Heading out of Selcuk, I contemplated to visit Pergamum, conveniently, Gram was heading that way and we invited a couple from California that lived in Oman for the last 13 months. After visiting the site, Gram dropped us off at the bus station and I caught a bus to Behramkale. I can say, Gram, who is from England, is a very nice person, it worked out well to visit four different sites together.

Pergamum was a small settlement during the Archaic Period. Lysimachos, one of the generals of Alexander the Great and who had become the sovereign of Anatolia after 301 B.C., delivered the war expenditure, at 9000 talents (1 talent is believed to be $7,500), to Philetarios who was the commander of Pergamum, and the kingdom founded by Philetarios by using this sum of money following Lysimachos’s death, flourished and became the most eminent center of culture of the Hellenistic period for 150 years.

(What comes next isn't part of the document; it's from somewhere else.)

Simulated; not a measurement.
{"formula": "Fe3InGe2", "space_group": "P6/mmm", "property": "plasma frequency and Fermi velocity", "method": {"name": "r²SCAN", "program": "The DFT code and BoltzTraP2 26.3.1", "known_error": "In our tests on 28 metals, its plasma frequencies missed the measured ones by 13% in the median and were mostly too high, most of all in the magnets Fe and FeSn, at 1.7 and 2.6 times the measured."}, "notes": ["BoltzTraP2 interpolated the bands from 585 irreducible k-points. The sums over the Fermi surface are at 300 K, without spin–orbit coupling. The plasma frequency is Drude's, unscreened. All electrons are taken to have one mean free path λ, which isn't calculated. Correlations that make electrons heavier are left out.", "These are the figures of the magnetic order that is given, and can change much with that order.", "The remaining notes are on the crystal's structure and ground state.", "r²SCAN puts the magnetic metals Cr, Fe and Co too low in energy beside many of their compounds, so one that has been made can seem unstable, most of all where that element is among its competing phases.", "r²SCAN can give a metal moments that are too large, or that the real one lacks, and can choose the wrong order."], "structure": {"cell": {"a": 5.205, "c": 3.978}, "sites": [["Fe", "3f", 0.5, 0, 0], ["In", "1a", 0, 0, 0], ["Ge", "2d", "1/3", "2/3", 0.5]], "relaxed_in": "r²SCAN", "starting_structure": "a calculated one, made by putting other elements into a structure from the Materials Project or the Crystallography Open Database and relaxing it with the learned potential PET-OMat"}, "values": {"plasma_frequency_eV": 2.27, "rms_fermi_velocity_1e5_m_per_s": 3.03, "resistivity_times_mean_free_path_1e-16_ohm_m2": 31.6, "lowest_plasma_frequency_eV": 2.04, "highest_plasma_frequency_eV": 2.66, "resistivity_times_mean_free_path_along_best_axis_1e-16_ohm_m2": 25.4, "resistivity_times_mean_free_path_along_worst_axis_1e-16_ohm_m2": 36.1}, "ground_state": {"method": "r²SCAN", "program": "dft", "energy_above_hull_meV_per_atom": 58, "magnetic_order": "antiferromagnetic"}, "notes_on_the_results": {"notes": ["The plasma frequency is 2.04 eV in the ab plane and 2.66 along c, with a root mean square of 2.27. On their own k-mesh, these sums have 0.33 states per eV and atom at the Fermi level.", "The resistivity times λ is 36.1 × 10⁻¹⁶ Ω m² in the ab plane and 25.4 along c, with a harmonic mean of 31.6."]}, "run_times": {"this_property": ["r²SCAN single point with band energies, 7 runs (12 atoms, 700 k-points, spin-polarised): from 12 s (bands at 48 k-points) to 40 s (bands at 320 k-points) on 16 vCPUs (AMD EPYC), summing to 3.4 min.", "BoltzTraP2, band interpolation and Boltzmann transport, 4 runs (12 atoms, 12 bands): from 4 s (48 irreducible k-points) to 8 s (585 irreducible k-points) on 4 vCPUs (AMD EPYC), summing to 20 s.", "Together these used 55 vCPU-minutes."]}}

During the reign of Eummenes II from 197-159 BCE, Pergamum achieved its height of glory. Eumenes added the library and the Altar of Zeus, and many other building projects. The Altar of Zeus has the shape of a horseshoe, and its dimensions are 36 x 34 meters. It is composed of four parts and the high relieves on it describe the war between the giants and the gods. The Altar which was taken from Pergamum in 1871 and carried to Germany by the German engineer Carl Humann, and rests in the Museum of Pergamum in Berlin, and is set up to its original. Today Turkish government is trying to get it back from Germany bringing the issue to the international court.
Pergamum was the home of three temples, the marbled columned Temple of Trajan which Hadrain finished. The Temple of Athena that was built just above the theater, and the Temple of Dionysus, which was built on the right side of the stage of the theater.

The above picture is an excellent reconstruction of Pergamum. Notice the theater on the slope of the hill, just above the theater slightly to your right is the temple of Athena. The very top platform to your left is the temple of Trajan. Below the theater to your left is the temple of Dionysus, and to the right of the theater is the altar of Zeus that is in Berlin, Germany.


The library held more than 200,000 volumes of books and challenged the worlds greatest library in Alexander, Egypt that held 700,000 books. When fire damaged the library in Alexander, Mark Antony pillaged the library at Pergamum. Today, in Alexander Egypt, the library is known worldwide, today in Bergama, no library exists.

The theater is one of the steepest theaters built, and the steepest I have visited. The theater could hold 10,000 people, and was constructed into the hillside, a site that will impress the least interested individual.